Text provided -
┌──
Here are four more Chinese inventions which all have huge followings:
- Football – Despite playing the game Cùjū (蹴鞠) during the Warring States period and other dynasties – even Sima Qian wrote about it! – the country’s conspicuous lack of football achievements set against a backdrop of Olympic success frustrates many Chinese.
- Paper Money – Before its widespread use during the Song era as a replacement for heavy rolls of coins, wealthy merchants in the Tang pioneered paper currency as deposit receipts, making commercial exchanges much easier. Fast forward one thousand years et voilà, we’ve nearly mastered paperless transactions for most transactions.
- Bristle Toothbrush – Although several ancient civilizations devised a chew stick, the Chinese were the first to the table with a pre-modern toothbrush using pig bristles. They also popularized a dental amalgam using tin, mercury and silver during the Ming Dynasty.
- Toilet Paper – British scientist Joseph Needham dates this modern convenience back to the 6th Century and Chinese scholar/artist Yan Zhitui. Before the advent of toilet paper, which many still consider ineffective, people used to wipe with all kinds of stuff including grass, sand, stones, sticks, seashells, corncobs, broken pottery, even the neck of a goose.
“Paper on which there are quotations or commentaries from the Five Classics or the names of sages, I dare not use for toilet purposes.”
– Yan Zhitui
A New Dawn Of Innovation?
Good thing nobody believed US Patent Office Commissioner, Charles H. Duell, in 1899 when he proclaimed, “Everything that can be invented has been invented.”
Innovative ideas continue to cross porous borders providing life-enhancing consumer products and services. China will no doubt be the origin of many of them in the future.
└──
What to do -
Using the text on Chinese inventions, give short answers to these questions.
(a) What did paper money replace when it came into widespread use during the Song era?
(b) Which three metals were used in the dental amalgam popularized during the Ming Dynasty?
(c) What post did Charles H. Duell hold?

Recorded data -
┌──
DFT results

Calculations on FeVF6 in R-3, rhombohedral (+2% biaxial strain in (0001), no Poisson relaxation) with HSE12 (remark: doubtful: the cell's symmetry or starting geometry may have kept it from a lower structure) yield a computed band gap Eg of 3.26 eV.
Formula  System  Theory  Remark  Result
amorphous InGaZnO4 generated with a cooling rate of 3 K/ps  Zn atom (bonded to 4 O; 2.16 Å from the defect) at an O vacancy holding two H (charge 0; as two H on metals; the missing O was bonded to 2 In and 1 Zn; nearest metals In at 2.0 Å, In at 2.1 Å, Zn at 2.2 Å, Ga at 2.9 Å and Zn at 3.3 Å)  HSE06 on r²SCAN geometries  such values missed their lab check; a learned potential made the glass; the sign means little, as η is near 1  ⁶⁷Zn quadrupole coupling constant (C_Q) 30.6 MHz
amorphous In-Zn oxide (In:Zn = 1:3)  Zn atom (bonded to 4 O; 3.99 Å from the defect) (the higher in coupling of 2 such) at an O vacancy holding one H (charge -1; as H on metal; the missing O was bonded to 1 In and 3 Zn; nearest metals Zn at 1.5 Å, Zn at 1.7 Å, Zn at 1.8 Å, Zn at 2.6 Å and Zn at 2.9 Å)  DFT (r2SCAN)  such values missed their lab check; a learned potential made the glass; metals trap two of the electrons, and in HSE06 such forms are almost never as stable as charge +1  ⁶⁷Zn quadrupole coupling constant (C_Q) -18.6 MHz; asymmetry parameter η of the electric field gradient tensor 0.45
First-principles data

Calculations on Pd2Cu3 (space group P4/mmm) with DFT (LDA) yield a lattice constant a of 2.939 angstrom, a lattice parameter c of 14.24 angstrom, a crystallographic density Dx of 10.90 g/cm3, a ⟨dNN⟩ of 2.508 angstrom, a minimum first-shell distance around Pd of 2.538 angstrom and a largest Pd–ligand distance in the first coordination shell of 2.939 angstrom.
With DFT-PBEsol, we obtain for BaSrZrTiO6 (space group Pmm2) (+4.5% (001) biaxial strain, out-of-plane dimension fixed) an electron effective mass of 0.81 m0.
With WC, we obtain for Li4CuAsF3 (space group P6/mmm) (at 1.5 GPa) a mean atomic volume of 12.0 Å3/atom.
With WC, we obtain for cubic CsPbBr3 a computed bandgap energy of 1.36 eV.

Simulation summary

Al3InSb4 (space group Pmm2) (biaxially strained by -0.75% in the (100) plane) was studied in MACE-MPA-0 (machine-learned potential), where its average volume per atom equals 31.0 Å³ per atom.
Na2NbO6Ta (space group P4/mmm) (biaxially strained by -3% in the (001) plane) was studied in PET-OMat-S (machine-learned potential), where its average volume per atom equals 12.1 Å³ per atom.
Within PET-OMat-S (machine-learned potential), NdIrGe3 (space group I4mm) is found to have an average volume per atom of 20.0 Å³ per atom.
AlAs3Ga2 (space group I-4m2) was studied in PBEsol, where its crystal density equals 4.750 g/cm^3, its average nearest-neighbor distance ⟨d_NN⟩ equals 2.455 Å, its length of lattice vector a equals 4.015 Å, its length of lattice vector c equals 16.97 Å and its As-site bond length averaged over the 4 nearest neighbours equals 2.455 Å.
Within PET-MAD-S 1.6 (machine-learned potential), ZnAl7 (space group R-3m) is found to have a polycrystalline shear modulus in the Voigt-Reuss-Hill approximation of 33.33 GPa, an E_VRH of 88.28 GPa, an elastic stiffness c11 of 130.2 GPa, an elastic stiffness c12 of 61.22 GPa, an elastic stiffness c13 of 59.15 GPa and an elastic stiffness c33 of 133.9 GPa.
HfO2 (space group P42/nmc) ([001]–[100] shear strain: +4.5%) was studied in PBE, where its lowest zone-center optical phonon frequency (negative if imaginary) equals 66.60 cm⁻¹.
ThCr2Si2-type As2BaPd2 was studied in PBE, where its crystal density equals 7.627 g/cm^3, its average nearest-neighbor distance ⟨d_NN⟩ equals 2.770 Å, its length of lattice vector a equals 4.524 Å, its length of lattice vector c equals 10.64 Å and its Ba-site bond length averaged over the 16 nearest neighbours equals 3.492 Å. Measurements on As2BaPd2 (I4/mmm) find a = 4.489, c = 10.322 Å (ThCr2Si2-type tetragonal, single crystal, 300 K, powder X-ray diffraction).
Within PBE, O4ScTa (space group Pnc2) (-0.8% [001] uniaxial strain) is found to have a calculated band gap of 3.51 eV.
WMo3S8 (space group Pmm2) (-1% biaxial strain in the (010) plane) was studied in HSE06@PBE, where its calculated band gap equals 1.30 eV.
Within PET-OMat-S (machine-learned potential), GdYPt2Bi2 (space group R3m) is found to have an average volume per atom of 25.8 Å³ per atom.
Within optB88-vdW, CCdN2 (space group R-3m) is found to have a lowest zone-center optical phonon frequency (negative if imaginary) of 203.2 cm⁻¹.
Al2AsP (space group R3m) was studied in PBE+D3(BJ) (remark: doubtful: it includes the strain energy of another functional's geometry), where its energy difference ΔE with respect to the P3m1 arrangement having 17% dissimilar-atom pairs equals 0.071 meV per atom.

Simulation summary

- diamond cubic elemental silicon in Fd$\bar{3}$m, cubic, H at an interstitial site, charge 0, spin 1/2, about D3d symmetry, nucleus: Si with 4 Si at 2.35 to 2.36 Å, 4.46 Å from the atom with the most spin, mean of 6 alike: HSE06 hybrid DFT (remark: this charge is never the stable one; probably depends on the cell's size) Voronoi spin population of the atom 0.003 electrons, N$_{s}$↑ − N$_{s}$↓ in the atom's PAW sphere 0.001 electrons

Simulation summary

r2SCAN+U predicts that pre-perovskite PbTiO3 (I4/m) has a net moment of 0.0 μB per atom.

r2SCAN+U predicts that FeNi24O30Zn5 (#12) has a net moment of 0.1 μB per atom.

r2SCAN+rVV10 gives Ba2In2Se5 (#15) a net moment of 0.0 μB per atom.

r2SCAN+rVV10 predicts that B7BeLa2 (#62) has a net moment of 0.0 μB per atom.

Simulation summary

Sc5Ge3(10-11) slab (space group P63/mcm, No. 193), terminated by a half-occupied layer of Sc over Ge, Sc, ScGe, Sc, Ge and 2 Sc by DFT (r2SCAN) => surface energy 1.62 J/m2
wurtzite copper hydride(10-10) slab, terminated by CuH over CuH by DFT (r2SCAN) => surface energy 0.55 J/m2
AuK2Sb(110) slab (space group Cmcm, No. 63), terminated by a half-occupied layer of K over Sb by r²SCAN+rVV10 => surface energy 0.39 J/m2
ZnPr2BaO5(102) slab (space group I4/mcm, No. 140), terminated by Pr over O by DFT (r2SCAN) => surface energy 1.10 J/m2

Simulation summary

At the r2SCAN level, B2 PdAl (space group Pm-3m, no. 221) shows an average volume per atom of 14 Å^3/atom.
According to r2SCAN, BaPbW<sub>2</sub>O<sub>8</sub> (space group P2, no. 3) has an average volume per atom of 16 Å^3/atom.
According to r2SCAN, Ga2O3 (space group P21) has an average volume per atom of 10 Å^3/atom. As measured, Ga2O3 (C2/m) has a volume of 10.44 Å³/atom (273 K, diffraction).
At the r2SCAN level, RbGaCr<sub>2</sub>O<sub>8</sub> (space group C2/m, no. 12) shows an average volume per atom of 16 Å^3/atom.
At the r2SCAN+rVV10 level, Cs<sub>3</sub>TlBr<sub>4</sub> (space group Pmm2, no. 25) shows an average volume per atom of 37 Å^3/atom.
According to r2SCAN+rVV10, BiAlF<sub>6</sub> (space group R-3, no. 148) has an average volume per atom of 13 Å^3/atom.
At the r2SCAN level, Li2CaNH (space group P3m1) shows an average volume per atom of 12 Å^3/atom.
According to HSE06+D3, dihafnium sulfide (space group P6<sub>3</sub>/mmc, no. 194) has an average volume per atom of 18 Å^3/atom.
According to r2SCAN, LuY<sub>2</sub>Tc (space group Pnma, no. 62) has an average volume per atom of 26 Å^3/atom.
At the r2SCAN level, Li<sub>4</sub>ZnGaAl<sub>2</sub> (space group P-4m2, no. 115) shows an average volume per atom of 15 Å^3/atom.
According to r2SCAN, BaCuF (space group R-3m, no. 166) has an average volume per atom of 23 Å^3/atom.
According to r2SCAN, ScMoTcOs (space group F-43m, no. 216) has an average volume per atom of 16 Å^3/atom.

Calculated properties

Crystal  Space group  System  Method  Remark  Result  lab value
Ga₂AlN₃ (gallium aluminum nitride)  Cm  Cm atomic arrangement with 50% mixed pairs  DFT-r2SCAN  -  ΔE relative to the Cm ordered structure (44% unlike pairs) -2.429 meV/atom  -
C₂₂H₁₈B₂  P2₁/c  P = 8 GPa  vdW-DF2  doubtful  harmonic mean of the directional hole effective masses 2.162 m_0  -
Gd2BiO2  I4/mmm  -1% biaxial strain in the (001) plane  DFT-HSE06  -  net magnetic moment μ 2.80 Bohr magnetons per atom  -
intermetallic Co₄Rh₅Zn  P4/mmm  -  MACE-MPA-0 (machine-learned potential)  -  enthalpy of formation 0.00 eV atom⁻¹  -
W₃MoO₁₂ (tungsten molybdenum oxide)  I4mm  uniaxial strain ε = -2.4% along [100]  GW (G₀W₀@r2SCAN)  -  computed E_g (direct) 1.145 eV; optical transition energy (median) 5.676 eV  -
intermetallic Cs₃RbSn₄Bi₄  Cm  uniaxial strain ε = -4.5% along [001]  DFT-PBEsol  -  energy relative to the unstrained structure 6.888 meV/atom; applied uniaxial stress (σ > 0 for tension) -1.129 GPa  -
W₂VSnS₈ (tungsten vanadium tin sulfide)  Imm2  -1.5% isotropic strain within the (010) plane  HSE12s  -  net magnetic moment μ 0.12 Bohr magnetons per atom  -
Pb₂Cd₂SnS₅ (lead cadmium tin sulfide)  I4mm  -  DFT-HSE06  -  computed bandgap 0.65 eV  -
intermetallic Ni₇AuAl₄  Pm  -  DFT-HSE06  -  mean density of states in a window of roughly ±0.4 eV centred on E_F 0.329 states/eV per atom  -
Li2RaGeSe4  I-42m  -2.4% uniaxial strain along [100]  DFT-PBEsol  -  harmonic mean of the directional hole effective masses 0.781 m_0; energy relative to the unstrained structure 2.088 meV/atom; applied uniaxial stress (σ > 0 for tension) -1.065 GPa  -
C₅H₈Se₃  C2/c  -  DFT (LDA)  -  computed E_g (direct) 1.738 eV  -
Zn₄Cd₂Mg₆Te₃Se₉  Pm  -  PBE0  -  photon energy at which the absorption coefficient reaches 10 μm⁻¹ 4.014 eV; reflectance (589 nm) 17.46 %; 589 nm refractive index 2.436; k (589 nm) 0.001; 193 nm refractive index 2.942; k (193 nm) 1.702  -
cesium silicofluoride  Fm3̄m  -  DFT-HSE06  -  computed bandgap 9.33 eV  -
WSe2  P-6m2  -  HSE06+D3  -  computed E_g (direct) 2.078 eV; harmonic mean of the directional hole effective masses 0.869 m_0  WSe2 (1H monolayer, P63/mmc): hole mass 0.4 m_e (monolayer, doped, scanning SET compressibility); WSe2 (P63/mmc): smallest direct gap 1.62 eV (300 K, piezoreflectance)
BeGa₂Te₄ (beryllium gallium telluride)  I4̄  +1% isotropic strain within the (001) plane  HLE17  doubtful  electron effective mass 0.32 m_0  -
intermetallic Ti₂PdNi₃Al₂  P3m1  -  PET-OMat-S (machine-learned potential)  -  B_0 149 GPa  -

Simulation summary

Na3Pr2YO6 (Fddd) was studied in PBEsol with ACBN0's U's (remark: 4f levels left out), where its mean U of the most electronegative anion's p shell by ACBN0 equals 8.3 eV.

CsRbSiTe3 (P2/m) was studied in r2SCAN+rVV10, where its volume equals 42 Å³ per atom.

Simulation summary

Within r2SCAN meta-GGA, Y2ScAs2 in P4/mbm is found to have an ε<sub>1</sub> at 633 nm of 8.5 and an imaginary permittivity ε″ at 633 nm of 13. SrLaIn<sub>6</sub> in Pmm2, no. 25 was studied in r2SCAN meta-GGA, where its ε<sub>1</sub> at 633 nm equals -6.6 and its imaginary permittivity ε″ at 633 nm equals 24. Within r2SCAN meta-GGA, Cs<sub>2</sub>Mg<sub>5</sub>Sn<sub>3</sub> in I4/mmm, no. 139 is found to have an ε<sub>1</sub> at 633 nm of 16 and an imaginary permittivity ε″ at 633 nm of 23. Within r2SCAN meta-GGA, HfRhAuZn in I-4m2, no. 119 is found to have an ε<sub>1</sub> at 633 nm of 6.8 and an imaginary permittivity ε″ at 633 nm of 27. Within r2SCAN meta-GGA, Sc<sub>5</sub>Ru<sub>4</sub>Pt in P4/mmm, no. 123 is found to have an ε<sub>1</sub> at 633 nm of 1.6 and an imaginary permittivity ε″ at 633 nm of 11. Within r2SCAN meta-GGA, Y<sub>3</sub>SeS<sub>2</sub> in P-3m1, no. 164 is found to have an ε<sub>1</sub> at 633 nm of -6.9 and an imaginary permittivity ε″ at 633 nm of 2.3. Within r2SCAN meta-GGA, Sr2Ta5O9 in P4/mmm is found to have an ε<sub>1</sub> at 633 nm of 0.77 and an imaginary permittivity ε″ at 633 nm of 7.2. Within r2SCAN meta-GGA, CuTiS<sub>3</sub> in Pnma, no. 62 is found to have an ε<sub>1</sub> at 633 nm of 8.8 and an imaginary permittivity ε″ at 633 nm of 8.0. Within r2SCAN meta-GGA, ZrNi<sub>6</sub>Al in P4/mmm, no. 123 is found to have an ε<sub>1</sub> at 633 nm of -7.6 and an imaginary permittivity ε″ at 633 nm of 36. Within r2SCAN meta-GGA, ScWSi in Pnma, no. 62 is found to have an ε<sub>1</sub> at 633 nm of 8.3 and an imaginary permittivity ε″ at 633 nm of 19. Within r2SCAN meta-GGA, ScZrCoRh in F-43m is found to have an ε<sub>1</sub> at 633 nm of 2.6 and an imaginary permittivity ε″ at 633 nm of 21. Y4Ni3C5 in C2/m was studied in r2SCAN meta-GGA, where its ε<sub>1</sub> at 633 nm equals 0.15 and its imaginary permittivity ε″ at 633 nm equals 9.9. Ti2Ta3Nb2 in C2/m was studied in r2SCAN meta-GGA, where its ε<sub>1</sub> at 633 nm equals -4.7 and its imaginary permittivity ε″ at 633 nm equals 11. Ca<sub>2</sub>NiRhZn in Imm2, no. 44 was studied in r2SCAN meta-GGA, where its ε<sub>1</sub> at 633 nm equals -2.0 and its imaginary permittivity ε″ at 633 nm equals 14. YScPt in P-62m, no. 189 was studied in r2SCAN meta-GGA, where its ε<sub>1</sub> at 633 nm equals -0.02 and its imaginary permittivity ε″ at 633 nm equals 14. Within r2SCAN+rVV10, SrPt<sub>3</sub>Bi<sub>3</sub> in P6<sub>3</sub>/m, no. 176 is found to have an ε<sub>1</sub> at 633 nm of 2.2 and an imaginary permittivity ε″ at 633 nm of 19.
└──
Solution to this task -
(a) Heavy rolls of coins.
(b) Tin, mercury and silver.
(c) US Patent Office Commissioner.